Ever heard of a Fixed-Base Operator? Also called an “FBO,” it’s like a heavy-heavy-duty repair shop in a way. There’s one at many of the airports across the nation. FBOs service private planes, small airlines, or any aircraft without its own shop in those locations. While a Fixed-Base Operator carries out maintenance and other shop services, it often goes beyond mechanics and repairs.

Defining FBOs

Way back in the day, in the early 1900s, there were no rules in the air travel trade. Aircraft was more a novelty and a source of entertainment than a way to get around. Pilots went from town to town performing acrobatic shows and offering flying lessons. There weren’t many airports at that time, so they often landed in farm fields. Without airports, pilots either had to bring their own mechanics along or be able to work on their planes themselves.

In 1926, the government stepped in and passed the Air Commerce Act. It set laws for pilot training and licensing as well as setting rules for aircraft maintenance. The new laws ended life on the road, so to speak, for most pilots. More airports sprouted up across the nation and the pilots opened shops—known as Fixed-Base-Operators—at those airports. Today, there are around 3,000 FBOs nationwide. Don’t confuse Fixed-Base Operators with the airports themselves. They’re an entirely separate business at the same location or next to an airport.  They want to be nearby to provide services to any planes that need them, from 152s to 747s and bigger.

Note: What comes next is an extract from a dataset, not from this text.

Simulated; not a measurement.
{"material": "amorphous SiO₂/largely crystalline HfO₂ with an oxide layer of 50% Gd and 50% Sm, at 3.6×10¹⁴ cations/cm²", "family": "thinner and thicker dipole layers between amorphous silica and largely crystalline hafnia", "design": {"dopant": "Sm", "codopant": "Gd", "share": 50, "cations": 4}, "added_cations_1e14_per_cm2": {"Gd": 1.81, "Sm": 1.81}, "method": "Learned potentials made this structure. NEP89 quenched the two films, and PET-MAD relaxed them, and then, with every mass set to 25 u, melted the middle of the stack at 5000 K, held it at 3200 K for 4.5 ps, cooled it to 1400 K in 9 ps and then to 100 K, and relaxed it. r²SCAN in VASP at 420 eV (PAW, Γ point, dipole correction) then relaxed it for up to 12 steps, towards 0.12 eV/Å. Atoms tagged 0 stayed where the potentials put them, and those tagged 2 moved as one body. A threshold shift is the vacuum step of a blank, which is the same stack with a layer of HfO₂, less this stack's. The learned potential is poor for open 4f shells, so it melted Y in place of Gd, and only the DFT relaxation tells the two apart. There Gd is trivalent, with its 4f electrons held in the core, so their levels are left out of the gap. The learned potential is poor for open 4f shells, so it melted Y in place of Sm, and only the DFT relaxation tells the two apart. There Sm is trivalent, with its 4f electrons held in the core, so their levels are left out of the gap. Our DFT code has no PAW file of Eu, Gd or Yb with 4f in the core, so VASP calculated these cells. The undoped ones are our DFT code's. The blank's layer has as many cations as this one. What HSE06 adds to the blank is taken from a blank with eight. No cell was tested for whether bonds still join the silica to the hafnia.", "check_against_measurements": "At this dose the method failed its check. With La, Al and Y, mean shifts from the blank were 0.165 V off, where predicting no shift gives 0.166, though the three came out in the measured order. From the stack with no layer, which wasn't the check's zero, they were 0.05 V off. The measured values were interpolated or scaled from other doses, and the other elements and quantities are unchecked at this one. Measured with Gd alone, in other stacks: about −0.35 V from a cap of unknown dose, though +0.11 V without the gate's silicon overlayer (Caraveo-Frescas et al., Applied Physics Letters, 2012). No measured shift was compared for Sm.", "limits": "There is no silicon channel, gate metal or fixed charge, and the layer was put at the interface by hand. The potentials have no explicit long-range electrostatics. PET-MAD's energies favour large dipoles more than r²SCAN's do, so it probably exaggerates differences between layers. The slab's free faces can set its gap. The melt's height is fixed by an assumed volume for each oxide, which the added thickness mostly repeats.", "note": "This is one small glass. Its step scatters from glass to glass by 0.6 to 1.2 V, depending on the layer, so only the mean of many is a prediction. A state's shares are of its weight inside VASP's PAW spheres, and another division would give other shares.", "caution": "Some of these results are doubtful; see the notes after them.", "zero_of_the_shifts": "The blank only adds HfO₂ to HfO₂, which should shift nothing, yet its vacuum step lies 0.21 ± 0.05 V from that of the stack with no layer, for an unknown cause. So the zero of these shifts is unsure by about that much, and those from the blank were mostly more negative than the measured ones.", "threshold_shift_of_all_cells_V": {"mean": -0.301, "standard_error": 0.076, "cells": 128, "mean_from_the_stack_with_no_layer": -0.088}, "r2SCAN": {"vacuum_step_hafnia_less_silica_eV": -1.539, "slab_gap_eV": 4.265, "highest_filled_state_shares": {"O": 0.96, "Si": 0.01, "Hf": 0.0, "Gd": 0.0, "Sm": 0.03}, "lowest_empty_state_shares": {"O": 0.14, "Si": 0.0, "Hf": 0.86, "Gd": 0.0, "Sm": 0.0}, "threshold_shift_V": -0.133, "largest_force_left_eV_per_angstrom": 0.098, "dopants": {"Gd": {"effective_coordination_number": 4.03, "oxygen_bond_angstrom": 2.22, "share_of_its_oxygens_on_Si": 0.62, "share_of_its_oxygens_on_Hf": 0.62}, "Sm": {"effective_coordination_number": 4.93, "oxygen_bond_angstrom": 2.274, "share_of_its_oxygens_on_Si": 1.0, "share_of_its_oxygens_on_Hf": 0.0}}, "Si_O_Si_bridges": 41, "oxygens_on_one_Si": 14, "O_O_bonds": 0}, "structure_from_the_learned_potentials": {"cell_angstrom": [10.5, 10.5, 28.0], "elements": "O Si O O O O O O O O O O O Si Si Si O O Si Si O O O O Si Si O Si Si O Si O Si O O O O Si O Si Si O O O Si O O O O O Si O O O O O O O Si O Si O Si O O Si Si Si Si O O O Hf O O Hf Hf O O O O O O O O O O O O Hf O O O Hf O Hf O O O O O O Hf O Hf O O Hf Hf Hf O O Hf O O O Hf Hf O O O O Hf O Hf Hf O Hf O Hf O Hf O O Hf Hf O O O Hf O O O Hf O O Gd O O O Gd O Sm Sm", "tags": "0110011100010000110011011111000110010011100000101001011000011110001100111112112222211121222111121121222111221121222211221121212211222112221112121111111111", "positions_angstrom": [[9.02, 7.674, 6.262], [5.948, 8.512, 13.951], [3.268, 6.669, 11.156], [6.569, 7.898, 8.872], [5.704, 0.952, 7.914], [3.109, 8.925, 12.284], [8.845, 3.542, 13.19], [2.708, 1.857, 9.576], [7.184, 9.766, 6.325], [5.627, 4.313, 5.696], [6.888, 3.154, 7.581], [9.349, 6.315, 12.438], [9.786, 10.264, 6.222], [10.114, 6.482, 6.6], [3.222, 9.884, 6.543], [6.782, 3.162, 5.953], [0.529, 7.664, 15.06], [5.365, 3.75, 16.879], [4.653, 4.762, 6.962], [9.652, 3.538, 6.237], [5.916, 6.034, 10.632], [0.762, 6.487, 10.706], [3.261, 10.345, 8.095], [5.855, 2.638, 9.952], [8.508, 2.159, 13.946], [2.22, 6.182, 10.007], [1.762, 10.048, 10.453], [1.576, 6.398, 14.851], [9.175, 4.836, 8.859], [6.327, 1.685, 5.462], [5.993, 0.391, 6.39], [7.387, 10.04, 10.518], [1.626, 9.558, 11.987], [0.166, 2.249, 6.095], [3.303, 5.57, 6.538], [0.304, 8.618, 12.109], [5.41, 5.811, 7.928], [2.508, 6.942, 6.955], [6.288, 3.56, 12.363], [5.458, 2.556, 11.515], [7.815, 8.761, 9.587], [2.224, 7.022, 8.547], [3.272, 8.268, 6.462], [9.987, 6.098, 8.192], [8.67, 9.215, 6.753], [1.891, 0.118, 5.921], [6.995, 9.25, 12.933], [4.352, 3.371, 7.799], [3.85, 2.736, 11.681], [10.084, 5.055, 5.79], [0.534, 0.724, 6.625], [9.478, 4.4, 10.381], [1.067, 7.062, 6.243], [1.952, 8.768, 17.012], [8.81, 7.82, 10.475], [8.748, 9.251, 8.374], [8.274, 3.358, 5.381], [9.363, 3.619, 7.82], [5.638, 2.512, 8.387], [1.319, 2.863, 11.635], [7.129, 0.07, 12.047], [8.809, 6.676, 17.02], [10.035, 7.336, 11.423], [4.597, 10.316, 5.822], [0.81, 0.624, 8.254], [6.348, 6.304, 9.128], [2.541, 3.048, 10.669], [3.623, 7.389, 12.568], [2.168, 0.381, 9.144], [7.698, 5.417, 9.123], [6.855, 7.837, 15.096], [2.483, 4.554, 9.928], [0.137, 7.587, 17.108], [4.848, 9.583, 14.409], [7.196, 9.141, 18.724], [1.906, 0.76, 22.186], [1.789, 10.226, 18.415], [3.516, 6.127, 18.719], [3.654, 7.159, 22.618], [3.654, 9.966, 22.559], [7.153, 9.968, 22.566], [7.156, 1.91, 22.617], [3.655, 4.717, 22.564], [8.964, 3.798, 16.92], [7.144, 3.662, 18.882], [1.888, 3.321, 17.083], [8.895, 4.763, 20.61], [2.107, 6.248, 16.462], [8.904, 7.485, 20.803], [8.904, 0.763, 22.189], [5.403, 10.011, 20.605], [0.18, 0.928, 18.842], [9.762, 1.621, 14.886], [5.232, 10.194, 18.508], [0.283, 6.069, 18.487], [1.905, 6.011, 22.191], [2.792, 6.857, 13.858], [5.288, 6.397, 16.925], [8.894, 10.012, 20.605], [5.171, 7.384, 13.01], [7.153, 4.719, 22.572], [5.404, 4.763, 20.61], [5.406, 0.762, 22.19], [3.593, 8.852, 18.998], [5.384, 5.0, 18.493], [0.14, 8.798, 18.932], [3.655, 1.907, 22.616], [0.156, 3.348, 21.091], [10.499, 2.314, 17.265], [1.906, 4.805, 18.466], [1.902, 4.759, 20.608], [8.577, 1.312, 17.52], [3.657, 8.597, 21.088], [1.906, 2.232, 20.799], [5.405, 7.484, 20.805], [1.902, 10.008, 20.603], [3.621, 7.566, 17.346], [8.862, 5.107, 18.461], [0.153, 9.967, 22.556], [0.156, 7.159, 22.616], [3.717, 1.836, 15.238], [5.781, 1.285, 17.5], [0.156, 8.596, 21.087], [3.465, 0.833, 18.354], [7.155, 3.353, 21.093], [9.052, 10.155, 18.483], [7.156, 7.161, 22.619], [3.656, 3.348, 21.09], [0.118, 3.599, 18.949], [7.162, 2.656, 16.891], [0.157, 1.908, 22.616], [8.904, 6.013, 22.194], [5.407, 2.235, 20.805], [7.07, 6.198, 18.698], [6.929, 7.582, 17.064], [5.406, 6.012, 22.194], [8.905, 2.236, 20.802], [0.154, 4.717, 22.562], [5.212, 8.878, 17.061], [3.818, 2.393, 17.055], [3.706, 3.615, 18.951], [1.905, 7.482, 20.801], [7.245, 2.276, 14.958], [7.154, 8.602, 21.091], [1.568, 0.119, 13.206], [5.694, 0.962, 12.029], [3.802, 0.681, 13.552], [1.191, 0.737, 16.602], [0.968, 5.047, 14.335], [9.458, 9.263, 16.704], [0.227, 10.177, 15.003], [8.246, 1.015, 12.738], [0.139, 4.39, 12.477], [7.592, 5.061, 11.607]]}, "structure_after_r2SCAN": {"cell_angstrom": [10.5, 10.5, 28.0], "elements": "O Si O O O O O O O O O O O Si Si Si O O Si Si O O O O Si Si O Si Si O Si O Si O O O O Si O Si Si O O O Si O O O O O Si O O O O O O O Si O Si O Si O O Si Si Si Si O O O Hf O O Hf Hf O O O O O O O O O O O O Hf O O O Hf O Hf O O O O O O Hf O Hf O O Hf Hf Hf O O Hf O O O Hf Hf O O O O Hf O Hf Hf O Hf O Hf O Hf O O Hf Hf O O O Hf O O O Hf O O Gd O O O Gd O Sm Sm", "tags": "0110011100010000110011011111000110010011100000101001011000011110001100111112112222211121222111121121222111221121222211221121212211222112221112121111111111", "positions_angstrom": [[9.02, 7.674, 6.262], [5.722, 8.595, 13.871], [3.164, 6.549, 11.202], [6.569, 7.898, 8.872], [5.704, 0.952, 7.914], [2.912, 8.853, 12.248], [8.713, 3.473, 13.14], [2.758, 1.852, 9.52], [7.184, 9.766, 6.325], [5.627, 4.313, 5.696], [6.888, 3.154, 7.581], [9.388, 6.314, 12.482], [9.786, 10.264, 6.222], [10.114, 6.482, 6.6], [3.222, 9.884, 6.543], [6.782, 3.162, 5.953], [0.168, 7.556, 14.963], [4.954, 3.804, 16.719], [4.653, 4.762, 6.962], [9.652, 3.538, 6.237], [5.832, 6.054, 10.604], [0.692, 6.592, 10.634], [3.261, 10.345, 8.095], [5.903, 2.707, 9.938], [8.287, 2.143, 13.933], [2.135, 6.178, 9.995], [1.724, 10.079, 10.444], [1.275, 6.344, 14.815], [9.175, 4.836, 8.859], [6.327, 1.685, 5.462], [5.993, 0.391, 6.39], [7.385, 10.082, 10.464], [1.489, 9.575, 11.953], [0.166, 2.249, 6.095], [3.303, 5.57, 6.538], [0.137, 8.694, 12.065], [5.41, 5.811, 7.928], [2.508, 6.942, 6.955], [6.204, 3.574, 12.413], [5.443, 2.6, 11.475], [7.792, 8.771, 9.573], [2.224, 7.022, 8.547], [3.272, 8.268, 6.462], [9.987, 6.098, 8.192], [8.67, 9.215, 6.753], [1.891, 0.118, 5.921], [6.775, 9.174, 12.762], [4.352, 3.371, 7.799], [3.838, 2.822, 11.602], [10.084, 5.055, 5.79], [0.534, 0.724, 6.625], [9.491, 4.395, 10.368], [1.067, 7.062, 6.243], [1.535, 8.81, 16.814], [8.695, 7.773, 10.498], [8.748, 9.251, 8.374], [8.274, 3.358, 5.381], [9.363, 3.619, 7.82], [5.638, 2.512, 8.387], [1.345, 2.631, 11.608], [7.02, 0.048, 11.986], [8.387, 6.745, 16.907], [9.964, 7.347, 11.419], [4.597, 10.316, 5.822], [0.81, 0.624, 8.254], [6.348, 6.304, 9.128], [2.504, 3.017, 10.615], [3.409, 7.339, 12.596], [2.168, 0.381, 9.144], [7.698, 5.417, 9.123], [6.606, 7.972, 15.055], [2.3, 4.528, 9.932], [-0.302, 7.625, 16.969], [4.689, 9.76, 14.234], [6.78, 9.195, 18.554], [1.474, 0.836, 21.985], [1.385, 10.27, 18.237], [3.128, 6.189, 18.602], [3.222, 7.234, 22.417], [3.222, 10.041, 22.358], [6.721, 10.043, 22.365], [6.724, 1.985, 22.416], [3.223, 4.792, 22.363], [8.538, 3.857, 16.744], [6.727, 3.711, 18.707], [1.475, 3.368, 16.952], [8.463, 4.838, 20.409], [1.768, 6.241, 16.428], [8.472, 7.56, 20.602], [8.472, 0.838, 21.988], [4.971, 10.086, 20.404], [-0.234, 0.967, 18.636], [9.52, 1.684, 14.943], [4.804, 10.259, 18.323], [-0.133, 6.122, 18.323], [1.473, 6.086, 21.99], [2.503, 6.855, 13.858], [4.875, 6.47, 16.784], [8.462, 10.087, 20.404], [4.934, 7.368, 13.092], [6.721, 4.794, 22.371], [4.972, 4.838, 20.408], [4.974, 0.837, 21.989], [3.161, 8.922, 18.817], [4.963, 5.063, 18.315], [-0.269, 8.854, 18.76], [3.223, 1.982, 22.415], [-0.276, 3.423, 20.89], [10.103, 2.352, 17.071], [1.494, 4.878, 18.284], [1.47, 4.834, 20.407], [8.142, 1.383, 17.402], [3.225, 8.672, 20.887], [1.474, 2.308, 20.598], [4.973, 7.559, 20.604], [1.47, 10.083, 20.402], [3.213, 7.612, 17.223], [8.458, 5.143, 18.283], [-0.279, 10.042, 22.355], [-0.276, 7.234, 22.415], [3.36, 1.953, 15.104], [5.362, 1.351, 17.353], [-0.276, 8.671, 20.886], [3.061, 0.88, 18.197], [6.723, 3.428, 20.892], [8.643, 10.226, 18.303], [6.724, 7.236, 22.418], [3.224, 3.423, 20.889], [-0.321, 3.669, 18.758], [6.748, 2.71, 16.759], [-0.275, 1.983, 22.414], [8.472, 6.088, 21.993], [4.975, 2.31, 20.604], [6.652, 6.232, 18.55], [6.512, 7.647, 16.988], [4.974, 6.087, 21.993], [8.473, 2.311, 20.601], [-0.278, 4.792, 22.361], [4.778, 8.933, 16.899], [3.402, 2.457, 16.935], [3.288, 3.683, 18.768], [1.473, 7.557, 20.6], [6.961, 2.264, 14.848], [6.722, 8.677, 20.89], [1.419, 0.142, 13.16], [5.636, 0.994, 11.928], [3.6, 0.871, 13.388], [0.906, 0.808, 16.486], [0.817, 4.911, 14.376], [9.105, 9.34, 16.547], [0.017, 10.171, 14.9], [8.136, 0.91, 12.798], [0.113, 4.229, 12.432], [7.53, 5.138, 11.667]]}, "notes_on_the_results": {"known_limit": "Where our DFT code holds a lanthanide's 4f shell in the core, it uses pslibrary's PAW files with an added f projector. That projector was set by agreement with VASP, so a repeat in VASP isn't wholly independent. "}, "run_times": ["melt and quench of 2 cells with the learned potential PET-MAD, 64 runs (154 atoms): 2,703 to 4,880 s each on 4 vCPUs (AMD EPYC).", "r²SCAN relaxation in VASP, 128 runs (154 atoms): 825 to 3,685 s each on 16 vCPUs (AMD EPYC, Intel Xeon).", "HSE06 single point in VASP, 4 runs (154 atoms): 1,452 to 1,565 s each on 16 vCPUs (AMD EPYC)."]}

Fixed-Base Operator Maintenance Services

The Federal Aviation Administration sets policies for some of the things a Fixed-Base Operator does. Those are things like flight training, air carrier services, and serving as maintenance and repair stations. FBOs typically have an in-house mechanic and tend to be efficient shops. They take care of PMs, tune-ups, and minor repairs such as changing out batteries, belts, hoses, and other “small” parts. Many times, Fixed-Base Operators at bigger airports  strike a deal with other on-site companies for larger services, such as replacing an engine. Other common things FBOs offer include:

  • sale of aircraft parts
  • selling aircraft fuel
  • airplane storage such as hangars or space for tie-downs
  • aircraft rental and/or sales
  • basic aircraft line services
  • air charters

Beyond the Maintenance

The FAA doesn’t dictate everything an FBO does. Many Fixed-Base Operators provide much more than basic repairs and maintenance for their customers. Crop dusting, taxi or car services, aerial pictures and filming, and baggage handling are some services FBOs might offer. Also, a Fixed-Base Operator commonly has lounge facilities like restrooms, showers, and conference rooms. A number of them even provide food and drinks as well as a place to relax. Most of them supply baggage services and security screening, and some have concierge services for passengers, pilots, and flight crews. At the bottom of it all, a Fixed-Base Operator is a service provider. FBOs strive to bring top quality maintenance, facilities, and conveniences for customers to make the air travel experience as nice and hassle-free as it can be.